The practical process looks like this: You pick a target parameter budget (70B, because that’s what your compute and data budget can support per Chinchilla). You look at what worked for similar-scale models. You run small-scale ablations — maybe train a 1B-parameter model with different depth/width ratios for a few thousand steps and see which one’s loss curve looks best. Then you scale up, keeping the ratios roughly constant. If you’re Meta, you also have internal results from Llama 1 and Llama 2 that tell you what worked and what didn’t.
Nobody is solving an equation that outputs “80 layers.” It’s more like: the research says deeper is better for reasoning, the empirics say this ratio works at this scale, the hardware constraints say this fits across our GPUs with acceptable pipeline-parallel granularity, and previous versions of this model used a similar ratio. Ship it.
Performance Profile
- Pipeline parallelism granularity: Layer count determines how the model splits across GPUs in pipeline parallelism. 80 layers across 8 pipeline stages = 10 layers per stage. Uneven division (e.g., 80 layers across 6 stages) creates load imbalance where the largest stage becomes the bottleneck.

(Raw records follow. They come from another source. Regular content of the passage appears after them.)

Computed values

When a (10-10)-oriented surface of SnInPd4Ca2 in P-3m1 (3.9 Å film) is calculated with HSE (remark: doubtful: it includes the strain energy of another functional's geometry), the surface energy per unit area is 1.16 J/m2.

When neutral B in an interstitial position (B_i) in laitakarite (Bi4Se2S) (28-atom cell) is calculated with MS1, the electronic density of states near the Fermi level (within about 0.4 eV) is 0.274 states/eV per atom.

When Rh3La2MgGe4 in P-4m2 is calculated with HSE, the electronic density of states near the Fermi level (within about 0.4 eV) is 0.475 states/eV per atom.

When CaIn2Bi2 in P63/mmc is calculated with PET-OMAD-S (machine-learned potential), the arithmetic mean of the Voigt and Reuss shear moduli is 14.71 GPa, the E_VRH is 38.67 GPa, the elastic constant C11 is 60.95 GPa, the elastic constant C12 is 23.81 GPa, the elastic constant C13 is 23.39 GPa and the elastic constant C33 is 50.68 GPa.

We ran GGA-PBEsol on a (010)-oriented surface of AgSr4 in Fdd2 (3.8 Å film) and found that its E_vac − EF is 2.58 eV.

Experimentally, bulk ZnAgPS4 (Pna21) has a band gap of 2.76 eV (powder, optical gap). When a (100)-oriented surface of ZnAgPS4 in I-4 (5.7 Å film) is calculated with HSE, the calculated band gap is 3.62 eV.

We ran GGA-PBEsol on a neutral Ge-site vacancy (V_Ge) in InLa2Ge in Amm2 (28-atom cell, from the pure elements) and found that its E_form is 2.74 eV.

We ran HSE on a (001)-oriented surface of GaNi8Pt2 in C2/m (10.9 Å film) (remark: doubtful: it includes the strain energy of another functional's geometry) and found that its surface energy per unit area is 1.72 J/m2.

When a neutral Li-on-Sb antisite in K2LiSb in Cmcm (32-atom cell, from the pure elements) is calculated with HSE (remark: doubtful: it includes the strain energy of another functional's geometry), the E_form is 3.76 eV.

We ran r²SCAN on a Pb substitutional on Sn (Pb_Sn) in SnGeSi10 in Pmm2 (1 in 4) and found that its a is 3.923 Å, its cell length b is 3.927 Å, its unit-cell edge length c is 16.73 Å, its ⟨d⟩ from the doped site to its 4 NNs is 2.590 Å and its relative change in volume per atom is 0.309 %.

We ran GGA-PBEsol on a Zn substitutional on Al (Zn_Al) in Al2InSc4N7 in R-3m (25% Zn) (remark: doubtful: the cells may differ in a second way, such as a distortion that only some of them made, so their differences needn't come from the stated change) and found that its calculated maximum bandgap in the neighbourhood of the Fermi energy is 0.576 eV.

We ran vdW-DF2 on the (110) surface of La3Ag2Zn in P4/mmm (5.3 Å film) and found that its calculated band gap is 0.00 eV.

When a neutral Te vacancy in AgNiTe2 in R-3m (28-atom cell, from the pure elements) is calculated with HSE (remark: doubtful: it includes the strain energy of another functional's geometry), the E_form is 0.72 eV.

When a (11-20)-oriented surface of Zn2CdSTe2 in P3m1 (4.2 Å film) is calculated with r2SCAN+SOC, the valence band maximum below the vacuum level is 5.76 eV.

When a Fe substitutional on Ge (Fe_Ge) in α-cristobalite germanium dioxide in P4_12_12 (1 in 8) is calculated with r²SCAN, the total magnetic moment per cell is 4 Bohr magnetons and the maximum local spin moment is 3.075 Bohr magnetons.

In the lab, undoped Cd2P3I (C2/c) shows a band gap of 1.74 eV (powder). When a Te substitutional on I (Te_I) in Cd2P3I in C2/c (1 in 6) is calculated with HSE, the calculated maximum bandgap in the neighbourhood of the Fermi energy is 1.620 eV and the calculated gap between the highest occupied and lowest unoccupied levels is 0.000 eV.

We ran GGA-PBEsol on a neutral Li-site vacancy (V_Li) (site 1 of 6) in Li3TaO4 (lithium orthotantalate) in P2/c (48-atom cell) and found that its total magnetic moment per cell is 0.990 Bohr magnetons and its maximum local spin moment is 0.171 Bohr magnetons.

We ran r²SCAN on InCuPdRh in F-43m and found that its a is 6.198 Å.

We ran r2SCAN+D3(BJ) on VNb3O10 in Pm (remark: doubtful: the cell and its end members may not have kept one structure) and found that its V2O5–Nb2O5 mixing energy (Pmmn endmembers as reference) is 14.34 meV per atom.

When Rh2TiHfSi2 in Pmn2_1 is calculated with PET-OMat-S (machine-learned potential), the atomic volume is 15.2 Å3/atom.

When damiaoite (In2Pt) is calculated with LDA, the electronic density of states near the Fermi level (within about 0.2 eV) is 0.381 states/eV per atom and the avg. Fermi velocity vF is 11.33 10⁵ m/s.

We ran MGGAC on W4Ti3HfAs8 in Cm and found that its calculated band gap is 0.00 eV.

When a (100)-oriented surface of La3NOS2 in C2/m (7.8 Å film) is calculated with vdW-DF, the E_vac − E_CBM is 2.37 eV.

When the (110) surface of TiV5 in C2/m (10.9 Å film) is calculated with r2SCAN+rVV10, the electronic density of states near the Fermi level (within about 0.2 eV) is 1.336 states/eV per atom.

We ran r²SCAN on a (010)-oriented surface of CuPbF4 in C2/m (11.5 Å film) (remark: doubtful: it includes the strain energy of another functional's geometry) and found that its surface energy per unit area is 0.68 J/m2.

When a neutral Zr-site vacancy (V_Zr) (site 2 of 4) in Mo4Zr4CN7 in Pm (32-atom cell) is calculated with r²SCAN, the electronic density of states near the Fermi level (within about 0.4 eV) is 0.330 states/eV per atom.

When a (10-11)-oriented film of MgB2 (magnesium diboride) (about 11 Å thick, with Au for the outermost Mg) is calculated with HSE, the electronic density of states near the Fermi level (within about 0.2 eV) is 0.111 states/eV per atom.

We ran HSE on a (110)-oriented surface of In2Pt2Sr in C2/m (12.1 Å film) and found that its calculated band gap is 0.00 eV.

We ran HSE on a (100)-oriented surface of Ti2Sc2Ge2N in I4/mmm (6.0 Å film) and found that its calculated band gap is 0.00 eV.

We ran GGA-PBEsol on a (100)-oriented surface of In2Ti in Cmmm (4.2 Å film) and found that its E_vac − EF is 3.95 eV.

When Au substituting for Rh (next to 2 Al and 10 Rh) in Rh7Al in Fm-3m (1 in 28) is calculated with LDA, the electronic density of states near the Fermi level (within about 0.4 eV) is 1.030 states/eV per atom.

When a (10-10)-oriented film of Sn2Ir2Mg (about 12 Å thick (on the ordered crystal's own axes)) is calculated with HSE, the E_vac − EF is 4.62 eV.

With HSE06-D3(BJ)//r2SCAN+rVV10, we obtain for the reaction O-AlMe(OiPr)* + H2O → O-Al(OH)(OiPr)* + CH4 (co-reactant's ligand exchange; following O-H* + AlMe2(OiPr) → O-AlMe(OiPr)* + CH4; the grafted Al is bonded to two O of the surface) on amorphous InGaZnO4 with 6.9 OH per nm² (1.16 nm² cell) (remark: r2SCAN+rVV10 missed its lab check on barriers; one patch of a glass that a learned potential made) a ΔE‡ (from the adsorbed state) of 1.35 eV, an energy of the transition state above the separated reactants of 0.50 eV and an energy barrier of the reverse surface reaction, from adsorbed products of 2.00 eV.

Simulation summary

Task: estimate the GGA-PBEsol result for ordered Ga0.625Al0.375Bi [Amm2, No. 38] (using the Ga5Al3Sb8 cell parameters).
Answer: density of states within about 0.4 eV of the Fermi level 0.063 states/eV per atom

Task: estimate the GGA-PBEsol result for Ge2NpRh2 [I4/mmm, No. 139] (+4.5% [001] uniaxial strain).
Answer: mean transverse strain -1.227 %

Task: estimate the GGA-PBEsol result for Fe9Se8 [Fm-3m, No. 225] (remark: doubtful).
Answer: density 6.805 g/cm³, mean distance to the nearest neighbour 2.352 Å, lattice constant a 10.35 Å and mean distance from the Fe site to its first shell of neighbours 2.385 Å

Task: estimate the r²SCAN result for AgCo2 [I4/mmm, No. 139] (remark: doubtful: it relaxed to a cell whose proportions differ from the given one's by over 8%).
Answer: volume 13 Å³ per atom

Task: estimate the r2SCAN+rVV10 result for CClN [P4/nmm, No. 129].
Answer: energy of formation 0.3 eV per atom

Task: estimate the WC result for ordered Ge0.5Si0.5O2 [C2221, No. 20] (under biaxial strain of +1.5% in the (010) plane, other dimensions fixed).
Answer: calculated band gap 4.4 eV

Q: What does PET-MAD-S 1.6 (machine-learned potential) give for ordered AlP0.5As0.5 [P4/mmm, No. 123]?
A: The lowest optical phonon at the zone centre (negative if imaginary) is 60.09 cm⁻¹.

Task: estimate the r2SCAN+rVV10 result for BaO4PtRb2 [I-4m2, No. 119] (remark: doubtful: a missing or small moment may come from starting with too little spin, or none).
Answer: density of states within about 0.2 eV of the Fermi level 1.388 states/eV per atom

Task: estimate the GGA-PBEsol result for FeMo3 [Pm-3n, No. 223] (using the V3Fe cell parameters) (remark: doubtful: two programs disagree under PBEsol).
Answer: largest spin moment on one atom 0.398 μB

Task: estimate the GGA-PBEsol result for Ti2FeAuCo2Al2 [P-4m2] (+1.5% biaxial strain in the (001) plane).
Answer: density of states within about 0.4 eV of the Fermi level 0.639 states/eV per atom, largest spin moment on one atom 1.043 μB, energy relative to the unstrained cell 4.098 meV/atom and mean in-plane stress, positive in tension 2.983 GPa

Task: estimate the MACE-MPA-0 (machine-learned potential) result for SiSe2 [C2221] (remark: doubtful: it includes the strain energy of another functional's geometry).
Answer: energy of formation -0.3 eV per atom
In the lab, SiSe2 (phase not stated) shows a formation enthalpy of -177.6 kJ/mol (single crystal, 298.15 K, fluorine combustion calorimetry).

Task: estimate the LDA result for HfTaGaC [P-3m1] (remark: doubtful: it includes the strain energy of another functional's geometry).
Answer: energy of formation -0.7 eV per atom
First-principles data

Q: What does PBE0 give for Pb2SeSnTe2 [No. 164] (+2.4% uniaxial deformation along [11-20], cell otherwise fixed)?
A: The theoretical band gap is 1.05 eV.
SevenNet-0 (machine-learned potential) gives the Pt-Au compound Pt5Au [P4/mmm, tetragonal] ((001)-plane biaxial strain: +1.2%) (remark: without LO-TO splitting) a highest zone-center phonon of 129 cm-1. DFT-HSE06 gives ilmenite-type ZnSnO3 [R-3] (+2.4% uniaxial strain along [0001]) (remark: without LO-TO splitting) a highest zone-center phonon of 638 cm-1.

- Depth vs. latency: Each layer is a sequential dependency — token processing must pass through all 80 layers in order. More layers = higher per-token latency during inference. This is the fundamental tension between model quality (deeper is better) and serving speed.
- Memory per stage: In pipeline parallelism, each stage holds only its slice of layers. 80 layers at ~880M params/layer = ~11B params per 10-layer stage = ~22GB at FP16. Fits comfortably in a single GPU’s 192GB HBM3e, leaving room for activations and KV cache.